10) A pack of lemon-scented antiseptic hand-wipes. Because people are icky and stuff.
1) Wallet with Photo-ID, business cards, and a credit-card sized micro-toolkit.
2) Android Phone. It’s a still camera, a video camera, a magnifier, and a gps with maps and navigation. It’s also a bus ticket and train timetable.
3) Keys. Because doors.
4) Money. Because things.
5) In-ear headphones with microphone.
I usually wear a large, leather fedora. It works as a temporary shopping basket, a camera tripod, and a camera shade if I’m shooting with a TLR film camera. It’s also excellent at keeping my head dry in the rain, and the sun out of my eyes.

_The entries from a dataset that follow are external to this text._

Task: estimate the r2SCAN+rVV10 result for Ba2RhCuN (P4/mmm).
Answer: hyperbolic window width 0.00 eV and mean imaginary part of the interband dielectric function from 800 to 2500 nm 11

Task: estimate the r²SCAN result for Sc4TiCu5 (P4/mmm).
Answer: hyperbolic window width 0.00 eV and mean imaginary part of the interband dielectric function from 800 to 2500 nm 26

Q: What does r²SCAN give for NiCuSb2 (P-3m1)?
A: The hyperbolic window width is 0.00 eV and the mean imaginary part of the interband dielectric function from 800 to 2500 nm is 43.

Task: estimate the r²SCAN result for ScAg2Au (Pmmn).
Answer: hyperbolic window width 0.00 eV and mean imaginary part of the interband dielectric function from 800 to 2500 nm 30

Task: estimate the r²SCAN result for AcAg2 (P6/mmm).
Answer: hyperbolic window width 0.00 eV and mean imaginary part of the interband dielectric function from 800 to 2500 nm 39

Task: estimate the r²SCAN result for Ba3Pt8Cu (R3m).
Answer: hyperbolic window width 0.00 eV and mean imaginary part of the interband dielectric function from 800 to 2500 nm 25

Task: estimate the r²SCAN result for Sc2Ni4GaSi3 (P-4m2).
Answer: hyperbolic window width 0.00 eV and mean imaginary part of the interband dielectric function from 800 to 2500 nm 29

Q: What does r²SCAN give for YAgGa (C2/m)?
A: The hyperbolic window width is 0.00 eV and the mean imaginary part of the interband dielectric function from 800 to 2500 nm is 35.

Task: estimate the r²SCAN result for Re2C (P63/mmc).
Answer: hyperbolic window width 0.00 eV and mean imaginary part of the interband dielectric function from 800 to 2500 nm 8.1

Q: What does r²SCAN give for Mg2Ni2AgZn5 (P4/mbm)?
A: The hyperbolic window width is 0.00 eV and the mean imaginary part of the interband dielectric function from 800 to 2500 nm is 52.

Task: estimate the r²SCAN result for SrNiZn2Ga (Imm2).
Answer: hyperbolic window width 0.00 eV and mean imaginary part of the interband dielectric function from 800 to 2500 nm 32

Q: What does r²SCAN give for Sc4Rh2Ga (R-3m)?
A: The hyperbolic window width is 0.00 eV and the mean imaginary part of the interband dielectric function from 800 to 2500 nm is 35.

Task: estimate the r²SCAN result for Ca2Rh2GaSn3 (Cm).
Answer: hyperbolic window width 0.00 eV and mean imaginary part of the interband dielectric function from 800 to 2500 nm 28

Q: What does r²SCAN give for Sr2Au5Zn5 (Pmmm)?
A: The hyperbolic window width is 0.00 eV and the mean imaginary part of the interband dielectric function from 800 to 2500 nm is 33.

Q: What does r²SCAN give for Hf4Ir3Cu (I4/mmm)?
A: The hyperbolic window width is 0.00 eV and the mean imaginary part of the interband dielectric function from 800 to 2500 nm is 40.

Task: estimate the r²SCAN result for Ni2IrZn8 (Cmmm).
Answer: hyperbolic window width 0.00 eV and mean imaginary part of the interband dielectric function from 800 to 2500 nm 38

Q: What does r²SCAN give for Ca3Au2Al7 (R-3m)?
A: The hyperbolic window width is 0.00 eV and the mean imaginary part of the interband dielectric function from 800 to 2500 nm is 40.

Task: estimate the r²SCAN result for Ni2PdZn4 (I4/mmm).
Answer: hyperbolic window width 0.00 eV and mean imaginary part of the interband dielectric function from 800 to 2500 nm 49

Q: What does r²SCAN give for MgRh3Al2 (P-3m1)?
A: The hyperbolic window width is 0.00 eV and the mean imaginary part of the interband dielectric function from 800 to 2500 nm is 19.

Task: estimate the r²SCAN result for HfRh5Zn4 (P4/mmm).
Answer: hyperbolic window width 0.00 eV and mean imaginary part of the interband dielectric function from 800 to 2500 nm 28

Q: What does r²SCAN give for Ni2Rh5Pt (I4/mmm)?
A: The hyperbolic window width is 0.00 eV and the mean imaginary part of the interband dielectric function from 800 to 2500 nm is 71.

Q: What does r²SCAN give for Mg4Zn (I4/m)?
A: The hyperbolic window width is 0.00 eV and the mean imaginary part of the interband dielectric function from 800 to 2500 nm is 72.

Task: estimate the r²SCAN result for Sc2MgGa2 (P4/mbm).
Answer: hyperbolic window width 0.00 eV and mean imaginary part of the interband dielectric function from 800 to 2500 nm 34

Task: estimate the r²SCAN result for Pd8Al2S (C2/m).
Answer: hyperbolic window width 0.00 eV and mean imaginary part of the interband dielectric function from 800 to 2500 nm 34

That’s pretty much all I carry when I go out, unless I’m wearing a waistcoat (that’s a vest to you guys) – which is probably 5 days of the week. I wear bracers (that’s suspenders to you guys – jeez American really IS a foreign language) because It’s hard to hitch your trousers back up if your hands are full. And, if you spend a lot of time bending or stretching, there’s a very real possibility of revealing more than the tailor intended when you have nothing but a belt holding your trousers up. The biggest disadvantage to wearing bracers is that the elastic can get hooked onto chairs, door handles, step-ladders, etc… While I appreciate the comedy value of being dragged backwards by elastic, I started wearing a waistcoat to cover my assets. I soon discovered that you get an added pocket bonus for the storage of business cards and tickets, and you don’t have to worry so much about shirt buttons coming undone, or your waistband getting un-tucked. I often wear a pocket watch when I’m wearing a waistcoat, because it looks nice and it’s oddly convenient (if somewhat old fashioned) to have a watch on the end of a chain.